Right. The trendlines are vital here. Staying would make sense if there were any reason to think staying longer would create the conditions for departing in the future under less screwed-up circumstances. All the evidence, however, is the reverse. Things are worse on 1 December 2006 than they were one year ago, worse than they were two years ago, worse than they were three years ago, and there’s no reason to think that pattern is going to change.

Yglesias

More Rubble, Less Trouble

Coming soon to a US Iraq policy near you?

What we’re seeing here is the “perverse desire to win” of musical fame. Insofar as you want to obtain “victory” in Iraq, it becomes necessary not to devise a strategy to accomplish our goals, which can’t be done, but rather to define a set of goals such that they can be accomplished. Hence the appeal of an “80 percent strategy,” a.k.a. James Kurth’s “Crush the Sunnis” plan. But even if we could make this “work” (which is at least possible though, I would argue, actually pretty unlikely) what would we thereby achieve? Certainly not the Iraqi model of pre-war dreams. Indeed, it seems to me that in this case more rubble would bring more trouble, as the cross-national Sunni Arab majority comes to agree with Osama bin Laden that the United States is waging vicious war against them and theirs and that every good Muslim’s duty is to fight back.

Yglesias

Nomenclature

Jim Henley hints at a small item from the “what were they thinking” file, the apparent fact that a big assemblage of neoconnish intellectuals that framed the political objectives of the Iraq campaign before the war was named “Bletcheley II.” Here’s Woodward o the subject:

And Wolfowitz got — right after 9/11 set up this thing called – Bletchley II. Do you remember that? Chris DeMuth at the AEI — And they wrote a paper, seven pages, called, “The Delta of Terrorism,” meaning the origin of terrorism, and it essentially said we are in a two-generation war with radical Islam, and we have to do something, and we better start with Iraq.

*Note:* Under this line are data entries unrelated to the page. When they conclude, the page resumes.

(1 0 1)-oriented tetragonal InLi₃As₂ surface (#137) / ML-DFT (r2SCAN) / valence band maximum below the vacuum level 3.76 eV
(0 0 1)-oriented triclinic Hg₂Cd₈GdFrSe₁₂ surface (#2) / ML-r²SCAN+rVV10 / valence band maximum below the vacuum level 4.49 eV
(0001)-oriented trigonal Tl₂S surface (#164) / ML-DFT (r2SCAN) / valence band maximum below the vacuum level 3.89 eV
(1 0 0)-oriented cubic RuAs₂ surface (#205) / ML-r²SCAN+rVV10 / valence band maximum below the vacuum level 5.05 eV
(10-14)-oriented rhombohedral Gd₅Rb₃Cs₂S₁₀ surface (#166) / ML-DFT (r2SCAN) / valence band maximum below the vacuum level 4.52 eV
(10-10)-oriented trigonal Pt₂Ba₅O₉ surface (#150) / ML-DFT (r2SCAN) / valence band maximum below the vacuum level 2.58 eV
(0 1 1)-oriented orthorhombic LiCsC₂ surface (#62) / ML-r²SCAN+rVV10 / valence band maximum below the vacuum level 4.00 eV
(1 0 1)-oriented triclinic C₈H₆BrIN₂O₃ surface (#2) / ML-DFT (r2SCAN) / valence band maximum below the vacuum level 5.96 eV
(0 1 0)-oriented monoclinic Nb₂YMgO₃N₃ surface (#6) / ML-DFT (r2SCAN) / valence band maximum below the vacuum level 5.02 eV
(0 3 1)-oriented orthorhombic InMnF₅ surface (#55) / ML-r²SCAN+U+rVV10 / valence band maximum below the vacuum level 6.88 eV
Ca5Sn2As6 (Pbam), (010) surface / ML-DFT (r2SCAN) / valence band maximum below the vacuum level 2.79 eV
(10-10)-oriented hexagonal FeNaO₂ surface (#186) / ML-DFT (r2SCAN) / valence band maximum below the vacuum level 3.90 eV
(11-23)-oriented rhombohedral SnSrN₂ surface (#166) / ML-DFT (r2SCAN) / valence band maximum below the vacuum level 3.33 eV
(1 1 2)-oriented tetragonal SnBeP₂ surface (#115) / ML-DFT (r2SCAN) / valence band maximum below the vacuum level 5.46 eV
(11-20)-oriented trigonal Pt₃As₂Se₉ surface (#157) / ML-DFT (r2SCAN) / valence band maximum below the vacuum level 5.41 eV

Now why would you call it that? The reference is to the Bletchley Park group during World War II, but they were breaking codes, not dreaming up asinine grand strategies. And, for that matter, if you’d just written an analysis of the origin of terrorism, why would’t you title it “The Origin of Terrorism?” Doesn’t “delta” mean “change?” In some ways, I think this artless combination of pretension and ignorance nicely sums the whole Iraq venture up.